**ASSIGNMENT**:
The entries below contain a stretch that opens with the line containing "According to PBEsol, Ca2Cu2Sn" and closes with the line containing "At the LDA level, a"; set down that stretch exactly, both ends included, and nothing else.

**DATA TO PROCESS**:
Computed values

Calculations on the reaction [C2H3O2]* + Hf(MeCp)2Me2 → Me* + [C2H3O2]Hf(MeCp)2Me (Hf(MeCp)2Me2 = dimethylbis(methylcyclopentadienyl)hafnium) at a full inhibitor layer of acetic acid (bound by AcOH + OH* → C2H3O2* + H2O; 3.4 per nm²), less one molecule per cell, on amorphous SiO2 with 4.1 OH per nm² (1.45 nm² cell, gas at 10 Pa) with transition-state theory on r2SCAN+rVV10 (remark: not checked against measurements; from a constrained structure, not a true saddle; one patch of a glass that a learned potential made; the slab has a lower form; with estimated vibrations) yield a base-10 logarithm of the per-site net rate in s⁻¹ at 150 °C, assuming no competing reactions of -10.5, a base-10 logarithm of the per-site net rate in s⁻¹ at 250 °C, assuming no competing reactions of -9.1 and a base-10 logarithm of the per-site net rate in s⁻¹ at 350 °C, assuming no competing reactions of -8.2. Calculations on the reaction Mo(NtBu)2(NMe2)* + H2 → MoH(NtBu)2* + HNMe2 on a-Al2O3 (7.2 OH/nm²) after the reaction O-H* + Mo(NtBu)2(NMe2)2 → O-Mo(NtBu)2(NMe2)* + HNMe2 (A = 2.22 nm², P = 10 Pa) with transition-state theory on optB88-vdW//r2SCAN+rVV10 (remark: not checked against measurements; one patch of a glass that a learned potential made; the precursor's own reaction is doubtful; the slab has a lower form) yield a base-10 logarithm of the per-site net rate in s⁻¹ at 150 °C, assuming no competing reactions of -13.1, a base-10 logarithm of the per-site net rate in s⁻¹ at 250 °C, assuming no competing reactions of -10.1, a base-10 logarithm of the per-site net rate in s⁻¹ at 350 °C, assuming no competing reactions of -8.1 and a base-10 logarithm of the per-site net rate in s⁻¹ at 450 °C, assuming no competing reactions of -6.6. Calculations on the reaction Ru(C6H6)(chd·H)* + H2 → RuH(C6H6)(chd·H)* + H* (with that H on an atom that held the fragment) on amorphous Si3N4 with 4.3 NH2 and 4.3 NH per nm², carrying the product of N-H* + Ru(C6H6)(chd) → N-Ru(C6H6)(chd·H)* (A = 1.16 nm², P = 10 Pa) with transition-state theory on ωB97M-V//r2SCAN+rVV10 (remark: not checked against measurements; a lower path may exist; its edge-sharing tetrahedra may be unusually reactive; one patch of a glass that a learned potential made; the precursor's own reaction is doubtful; the product can fall back, so it assumes a further step that takes 1 s; the slab has a lower form; with estimated vibrations) yield a base-10 logarithm of the per-site net rate in s⁻¹ at 150 °C, assuming no competing reactions of -5.6, a base-10 logarithm of the per-site net rate in s⁻¹ at 250 °C, assuming no competing reactions of -6.6, a base-10 logarithm of the per-site net rate in s⁻¹ at 350 °C, assuming no competing reactions of -7.3 and a base-10 logarithm of the per-site net rate in s⁻¹ at 450 °C, assuming no competing reactions of -7.8. With transition-state theory on optB88-vdW//r2SCAN+rVV10, we obtain for the reaction [C2H3O2]* + MoCp2H2 → H* + [C2H3O2]MoH(C5H5)2* (MoCp2H2 = bis(cyclopentadienyl)dihydridomolybdenum) at a full inhibitor layer of acetic acid (bound by AcOH → C2H3O2* + ½ H2; 7.4 per nm²), less one molecule per cell, on clean (110) facet of W (A = 1.48 nm², P = 10 Pa) (remark: not checked against measurements; from a constrained structure, not a true saddle; the final products' energy is unknown; with estimated vibrations) a base-10 logarithm of the per-site net rate in s⁻¹ at 150 °C, assuming no competing reactions of -84.3, a base-10 logarithm of the per-site net rate in s⁻¹ at 250 °C, assuming no competing reactions of -68.3 and a base-10 logarithm of the per-site net rate in s⁻¹ at 350 °C, assuming no competing reactions of -57.5. With transition-state theory on optB88-vdW//r2SCAN+rVV10, we obtain for the reaction [C4H9S]* + Ti(NMe2)4 → NMe2* + [C4H9S]Ti(NMe2)3 (Ti(NMe2)4 = tetrakis(dimethylamido)titanium) at a full inhibitor layer of butanethiol (bound by BuSH → C4H9S* + ½ H2; 5.7 per nm²), less one molecule per cell, on clean (0001) facet of Ru (A = 1.57 nm², P = 10 Pa) (remark: not checked against measurements; from a constrained structure, not a true saddle; the final products' energy is unknown; with estimated vibrations) a base-10 logarithm of the per-site net rate in s⁻¹ at 150 °C, assuming no competing reactions of -46.5, a base-10 logarithm of the per-site net rate in s⁻¹ at 250 °C, assuming no competing reactions of -39.0 and a base-10 logarithm of the per-site net rate in s⁻¹ at 350 °C, assuming no competing reactions of -33.8. Calculations on the reaction O-[C4H12NSi]* + HfI4 → O-HfI3* + [C4H12NSi]I at a full inhibitor layer of bis(dimethylamino)dimethylsilane (bound by SiMe2(NMe2)2 + H* → SiC4H12N* + C2H7N; 1.7 per nm²) on amorphous HfO2 with 6.7 OH per nm² (1.19 nm² cell, gas at 10 Pa) with transition-state theory on HSE06-D3(BJ)//r2SCAN+rVV10 (remark: not checked against measurements; an unconfirmed saddle; one patch of a glass that a learned potential made; with estimated vibrations) yield a base-10 logarithm of the per-site net rate in s⁻¹ at 150 °C, assuming no competing reactions of -13.6, a base-10 logarithm of the per-site net rate in s⁻¹ at 250 °C, assuming no competing reactions of -11.5 and a base-10 logarithm of the per-site net rate in s⁻¹ at 350 °C, assuming no competing reactions of -10.1. Calculations on the reaction Cl* + H2 → H* + HCl on Cu(100), with half a layer of Cl in fourfold hollows (c(2×2)) (A = 1.01 nm², P = 10 Pa) with transition-state theory on r2SCAN+rVV10 (remark: this method missed its lab check on barriers) yield a base-10 logarithm of the per-site net rate in s⁻¹ at 150 °C, assuming no competing reactions of -13.0, a base-10 logarithm of the per-site net rate in s⁻¹ at 250 °C, assuming no competing reactions of -10.1, a base-10 logarithm of the per-site net rate in s⁻¹ at 350 °C, assuming no competing reactions of -8.1 and a base-10 logarithm of the per-site net rate in s⁻¹ at 450 °C, assuming no competing reactions of -6.6. Calculations on the reaction N-H* + RuO4 → N-RuO3(OH)* on NH2/OH/NH-terminated amorphous Si2N2O (1.7, 3.4 and 3.4 groups/nm², respectively) (A = 1.18 nm², P = 10 Pa) with transition-state theory on rev-vdW-DF2//r2SCAN+rVV10 (remark: this method missed its lab check on sticking probabilities; an electron probably moves on adsorption; its edge-sharing tetrahedra may be unusually reactive; one patch of a glass that a learned potential made; the product can fall back, so it assumes a further step that takes 1 s; the slab has a lower form; with estimated vibrations) yield a base-10 logarithm of the per-site net rate in s⁻¹ at 150 °C, assuming no competing reactions of -18.6, a base-10 logarithm of the per-site net rate in s⁻¹ at 250 °C, assuming no competing reactions of -17.5, a base-10 logarithm of the per-site net rate in s⁻¹ at 350 °C, assuming no competing reactions of -16.8 and a base-10 logarithm of the per-site net rate in s⁻¹ at 450 °C, assuming no competing reactions of -16.3. Calculations on the reaction toluidine → C7H8N* + H* (by C-H scission; toluidine = p-toluidine) on clean (110) facet of Mo (A = 1.12 nm², P = 10 Pa) with transition-state theory on r2SCAN+rVV10 (remark: this method missed its lab check on sticking probabilities) yield a base-10 logarithm of the per-site net rate in s⁻¹ at 150 °C, assuming no competing reactions of 4.4, a base-10 logarithm of the per-site net rate in s⁻¹ at 250 °C, assuming no competing reactions of 4.3, a base-10 logarithm of the per-site net rate in s⁻¹ at 350 °C, assuming no competing reactions of 4.3 and a base-10 logarithm of the per-site net rate in s⁻¹ at 450 °C, assuming no competing reactions of 4.3. With transition-state theory on HSE06-D3(BJ)//r2SCAN+rVV10, we obtain for the reaction Ru(tmm)(CO)3 → Ru(tmm)(CO)2* + CO (Ru(tmm)(CO)3 = tricarbonyl(trimethylenemethane)ruthenium) on Si(100)-(2×1), with one H on each dimer atom (1.18 nm² cell, gas at 10 Pa) (remark: r2SCAN+rVV10 missed its lab check on sticking probabilities; with estimated vibrations) a base-10 logarithm of the per-site net rate in s⁻¹ at 150 °C, assuming no competing reactions of -14.1, a base-10 logarithm of the per-site net rate in s⁻¹ at 250 °C, assuming no competing reactions of -11.3, a base-10 logarithm of the per-site net rate in s⁻¹ at 350 °C, assuming no competing reactions of -9.3 and a base-10 logarithm of the per-site net rate in s⁻¹ at 450 °C, assuming no competing reactions of -7.9. With transition-state theory on r2SCAN+rVV10, we obtain for the reaction HfCl4 → HfCl3* + Cl* at a full inhibitor layer of acetylacetone (enol) (bound by Hacac → C5H7O2* + H*; 2.6 per nm²), less one molecule per cell, on bare C54-TiSi2(001) (1.57 nm² cell, gas at 10 Pa) (remark: not checked against measurements; from a constrained structure, not a true saddle; the product can fall back, so it assumes a further step that takes 1 s; the slab has a lower form; with estimated vibrations) a base-10 logarithm of the per-site net rate in s⁻¹ at 150 °C, assuming no competing reactions of -3.1, a base-10 logarithm of the per-site net rate in s⁻¹ at 250 °C, assuming no competing reactions of -2.5 and a base-10 logarithm of the per-site net rate in s⁻¹ at 350 °C, assuming no competing reactions of -2.1. Calculations on the reaction C4H12NOSi* + H* → C4H13NOSi at a full inhibitor layer of bis(dimethylamino)dimethylsilane (bound by SiMe2(NMe2)2 + H* → SiC4H12N* + C2H7N; 2.3 per nm²) on hydroxylated ZrO2(-111) in the monoclinic phase, with 4.5 bridging OH/nm² (slab cell with a surface area of 1.33 nm²) with transition-state theory on HSE06-D3(BJ)//r2SCAN+rVV10 (remark: r2SCAN+rVV10 missed its lab check on layers' densities and losses) yield a base-10 logarithm of the per-site net rate in s⁻¹ at 150 °C, assuming no competing reactions of -10.2, a base-10 logarithm of the per-site net rate in s⁻¹ at 250 °C, assuming no competing reactions of -4.3, a base-10 logarithm of the per-site net rate in s⁻¹ at 350 °C, assuming no competing reactions of -0.3 and a base-10 logarithm of the per-site net rate in s⁻¹ at 450 °C, assuming no competing reactions of 2.5. With transition-state theory on r2SCAN+rVV10, we obtain for the reaction Ru(EtCp)2 → C14H17Ru* + H* (by C-H scission; Ru(EtCp)2 = bis(ethylcyclopentadienyl)ruthenium) at a full inhibitor layer of butanethiol (bound by BuSH + OH* → C4H9S* + H2O; 5.7 per nm²), less one molecule per cell, on wurtzite CoO(0001) with 5.7 bridging OH per nm² (a model of native cobalt oxide) (A = 1.40 nm², P = 10 Pa) (remark: not checked against measurements; from a constrained structure, not a true saddle; the final products' energy is unknown; with estimated vibrations) a base-10 logarithm of the per-site net rate in s⁻¹ at 150 °C, assuming no competing reactions of -31.3, a base-10 logarithm of the per-site net rate in s⁻¹ at 250 °C, assuming no competing reactions of -25.5 and a base-10 logarithm of the per-site net rate in s⁻¹ at 350 °C, assuming no competing reactions of -21.6. With transition-state theory on r2SCAN+rVV10, we obtain for the reaction Ru(dmbd)(CO)3 → Ru(dmbd)(CO)2* + CO* (Ru(dmbd)(CO)3 = tricarbonyl(2,3-dimethylbutadiene)ruthenium) at a full inhibitor layer of butanethiol (bound by BuSH → C4H9S* + ½ H2; 5.6 per nm²), less one molecule per cell, on bare TiN(100) surface (A = 1.78 nm², P = 10 Pa) (remark: not checked against measurements; a spectator ligand has slipped on or left its metal; from a constrained structure, not a true saddle; its electronic state is in doubt; other bonds change too; the inhibitors move aside, over an unknown barrier; the product can fall back, so it assumes a further step that takes 1 s; the reference layer relaxed to a lower form; with estimated vibrations) a base-10 logarithm of the per-site net rate in s⁻¹ at 150 °C, assuming no competing reactions of -39.9, a base-10 logarithm of the per-site net rate in s⁻¹ at 250 °C, assuming no competing reactions of -35.4 and a base-10 logarithm of the per-site net rate in s⁻¹ at 350 °C, assuming no competing reactions of -32.3. Calculations on the reaction PCl3 → PCl2* + Cl* on clean p(2×2)-reconstructed Si0.5Ge0.5(100) surface with asymmetric dimers (A = 1.22 nm², P = 10 Pa) with transition-state theory on optB88-vdW//r2SCAN+rVV10 (remark: r2SCAN+rVV10 missed its lab check on sticking probabilities; an upper limit; no saddle was found; one random arrangement of the alloy) yield a base-10 logarithm of the per-site net rate in s⁻¹ at 150 °C, assuming no competing reactions of 4.3, a base-10 logarithm of the per-site net rate in s⁻¹ at 250 °C, assuming no competing reactions of 4.3, a base-10 logarithm of the per-site net rate in s⁻¹ at 350 °C, assuming no competing reactions of 4.3 and a base-10 logarithm of the per-site net rate in s⁻¹ at 450 °C, assuming no competing reactions of 4.2. Calculations on the reaction [C2H3O2]* + HfCl4 → Cl* + [C2H3O2]HfCl3* at a full inhibitor layer of acetic acid (bound by AcOH + OH* → C2H3O2* + H2O; 4.1 per nm²), less one molecule per cell, on amorphous MoO3 with 4.1 OH/nm² (model of the native oxide on Mo) (A = 1.46 nm², P = 10 Pa) with transition-state theory on ωB97M-V//r2SCAN+rVV10 (remark: not checked against measurements; a structure isn't fully relaxed; one patch of a glass that a learned potential made; other bonds change too; the product can fall back, so it assumes a further step that takes 1 s; the reference layer relaxed to a lower form; with estimated vibrations) yield a base-10 logarithm of the per-site net rate in s⁻¹ at 150 °C, assuming no competing reactions of 1.5, a base-10 logarithm of the per-site net rate in s⁻¹ at 250 °C, assuming no competing reactions of -1.5 and a base-10 logarithm of the per-site net rate in s⁻¹ at 350 °C, assuming no competing reactions of -3.5. Calculations on the reaction [C4H9S]* + HfCl4 → Cl* + [C4H9S]HfCl3 at a full inhibitor layer of butanethiol (bound by BuSH + OH* → C4H9S* + H2O; 5.6 per nm²) on Cu2O(100) model of the Cu native oxide, with 5.6 bridging OH sites per nm² (A = 1.43 nm², P = 10 Pa) with transition-state theory on rev-vdW-DF2//r2SCAN+rVV10 (remark: not checked against measurements; from a constrained structure, not a true saddle; the final products' energy is unknown; with estimated vibrations) yield a base-10 logarithm of the per-site net rate in s⁻¹ at 150 °C, assuming no competing reactions of -44.9, a base-10 logarithm of the per-site net rate in s⁻¹ at 250 °C, assuming no competing reactions of -36.4 and a base-10 logarithm of the per-site net rate in s⁻¹ at 350 °C, assuming no competing reactions of -30.5. Calculations on the reaction O-H* + MoOCl4 → O-MoCl4(OH)* on a-Ta2O5 slab with 4.7 surface OH per nm² (A = 1.27 nm², P = 10 Pa) with transition-state theory on HSE06-D3(BJ)//r2SCAN+rVV10 (remark: r2SCAN+rVV10 missed its lab check on sticking probabilities; includes a surface proton's move; one patch of a glass that a learned potential made; the product can fall back, so it assumes a further step that takes 1 s; the slab has a lower form; with estimated vibrations) yield a base-10 logarithm of the per-site net rate in s⁻¹ at 150 °C, assuming no competing reactions of -8.4, a base-10 logarithm of the per-site net rate in s⁻¹ at 250 °C, assuming no competing reactions of -6.9, a base-10 logarithm of the per-site net rate in s⁻¹ at 350 °C, assuming no competing reactions of -6.0 and a base-10 logarithm of the per-site net rate in s⁻¹ at 450 °C, assuming no competing reactions of -6.4.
First-principles data

At the SevenNet-l3i5 (machine-learned potential) level, LaAgZn$_{2}$ (Fm$\bar{3}$m) shows a cell volume per atom of 21.2 Å³ per atom.
According to PBEsol, Ca2Cu2Sn (C2/c) has a mean density of states in a window of roughly ±0.2 eV centred on E$_{F}$ of 0.344 states/eV per atom.
At the PBEsol level, Cu$_{2}$ZnGeSe$_{4}$ (Fmm2) shows a cell volume per atom of 21.5 Å³ per atom. In experiments on Cu2ZnGeSe4 (I-42m), the volume is 21.73 Å³/atom (diffraction).
At the r2SCAN level, the (100) surface plane of YPt$_{2}$Si (Pnma) (10.9 Å film) shows a workfunction of 4.82 eV.
According to PBEsol+D3, Cu$_{4}$Al$_{2}$InBS$_{8}$ (C2) has an electron effective mass m* of 0.21 m_0.
According to HSE06, Pb substituting for Sn (site 2 of 2) in SnF3 (Fm-3m) (1 in 8) has a computed width of the largest electronic gap close to E$_{F}$ of 3.946 eV and a computed HOMO-LUMO gap of 3.946 eV.
At the OFR2 level, Rh$_{3}$Ga$_{4}$ (R$\bar{3}$m) shows a mean density of states in a window of roughly ±0.4 eV centred on E$_{F}$ of 0.438 states/eV per atom.
At the WC level, the (100) surface plane of BaPd$_{2}$InAl (P4/nmm) (4.6 Å film) (remark: doubtful: it includes the strain energy of another functional's geometry) shows a surface formation energy of 0.88 J/m^2.
According to PBEsol, the (010) surface of Cu3O2F2 (P21/c) (6.0 Å film) has a mean density of states in a window of roughly ±0.2 eV centred on E$_{F}$ of 0.502 states/eV per atom and a spin polarization near the Fermi level of -59.26 %.
According to r2SCAN, the (110) surface plane of AgHS (Ama2) (4.3 Å film) has an IP of 5.42 eV.
At the r2SCAN level, the (11$\bar{2}$0) surface plane of In$_{3}$GaPAs$_{3}$ (P3m1) (6.3 Å film) shows a surface formation energy of 0.58 J/m^2.
At the r2SCAN level, the (001) surface of Hf2Nb2C3 (C2/m) (16.0 Å film) shows a mean nearest-neighbor separation of 2.170 angstrom, a slab thickness between the outermost nuclei of 14.30 angstrom and a smallest interatomic separation of 2.032 angstrom.
At the LDA level, a v$_{\mathrm{O}}$[0] center in Ba$_{3}$In$_{2}$O$_{4}$S$_{2}$ (I4/mmm) (33-atom cell, from the pure elements) (remark: doubtful: it includes the strain energy of another functional's geometry) shows a defect formation enthalpy ΔH$_{f}$ of 3.58 eV.
At the r2SCAN level, an In$_{\mathrm{Sn}}$ center in Cs$_{2}$SrSn$_{2}$S$_{4}$ (C2/m) (1 in 6) shows an a-axis length of 17.95 angstrom, a lattice constant b of 4.099 angstrom, a c-axis lattice parameter of 8.843 angstrom, an average of the 3 shortest interatomic distances from the doping site of 2.619 angstrom and a relative change in volume per atom of -1.417 %.
At the r2SCAN level, a v$_{\mathrm{Mo}}$[0] center (site 2 of 4) in TiMo$_{7}$ (P2/m) (32-atom cell) shows an average outward breathing displacement of the defect's nearest neighbours of -0.020 angstrom and a largest displacement magnitude among host-lattice atoms of 0.039 angstrom.
According to PBEsol, Mo$_{3}$Ru$_{5}$ (P$\bar{6}$m2) has a mean density of states in a window of roughly ±0.2 eV centred on E$_{F}$ of 0.906 states/eV per atom, a Hill-averaged shear modulus G$_{H}$ of 147.4 GPa, a Hill-averaged Young's modulus of 382.2 GPa, a C$_{11}$ of 505.0 GPa, a C$_{12}$ of 233.8 GPa and a C$_{13}$ of 188.4 GPa.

**ANSWER FOR THIS EXERCISE**:
According to PBEsol, Ca2Cu2Sn (C2/c) has a mean density of states in a window of roughly ±0.2 eV centred on E$_{F}$ of 0.344 states/eV per atom.
At the PBEsol level, Cu$_{2}$ZnGeSe$_{4}$ (Fmm2) shows a cell volume per atom of 21.5 Å³ per atom. In experiments on Cu2ZnGeSe4 (I-42m), the volume is 21.73 Å³/atom (diffraction).
At the r2SCAN level, the (100) surface plane of YPt$_{2}$Si (Pnma) (10.9 Å film) shows a workfunction of 4.82 eV.
According to PBEsol+D3, Cu$_{4}$Al$_{2}$InBS$_{8}$ (C2) has an electron effective mass m* of 0.21 m_0.
According to HSE06, Pb substituting for Sn (site 2 of 2) in SnF3 (Fm-3m) (1 in 8) has a computed width of the largest electronic gap close to E$_{F}$ of 3.946 eV and a computed HOMO-LUMO gap of 3.946 eV.
At the OFR2 level, Rh$_{3}$Ga$_{4}$ (R$\bar{3}$m) shows a mean density of states in a window of roughly ±0.4 eV centred on E$_{F}$ of 0.438 states/eV per atom.
At the WC level, the (100) surface plane of BaPd$_{2}$InAl (P4/nmm) (4.6 Å film) (remark: doubtful: it includes the strain energy of another functional's geometry) shows a surface formation energy of 0.88 J/m^2.
According to PBEsol, the (010) surface of Cu3O2F2 (P21/c) (6.0 Å film) has a mean density of states in a window of roughly ±0.2 eV centred on E$_{F}$ of 0.502 states/eV per atom and a spin polarization near the Fermi level of -59.26 %.
According to r2SCAN, the (110) surface plane of AgHS (Ama2) (4.3 Å film) has an IP of 5.42 eV.
At the r2SCAN level, the (11$\bar{2}$0) surface plane of In$_{3}$GaPAs$_{3}$ (P3m1) (6.3 Å film) shows a surface formation energy of 0.58 J/m^2.
At the r2SCAN level, the (001) surface of Hf2Nb2C3 (C2/m) (16.0 Å film) shows a mean nearest-neighbor separation of 2.170 angstrom, a slab thickness between the outermost nuclei of 14.30 angstrom and a smallest interatomic separation of 2.032 angstrom.
At the LDA level, a v$_{\mathrm{O}}$[0] center in Ba$_{3}$In$_{2}$O$_{4}$S$_{2}$ (I4/mmm) (33-atom cell, from the pure elements) (remark: doubtful: it includes the strain energy of another functional's geometry) shows a defect formation enthalpy ΔH$_{f}$ of 3.58 eV.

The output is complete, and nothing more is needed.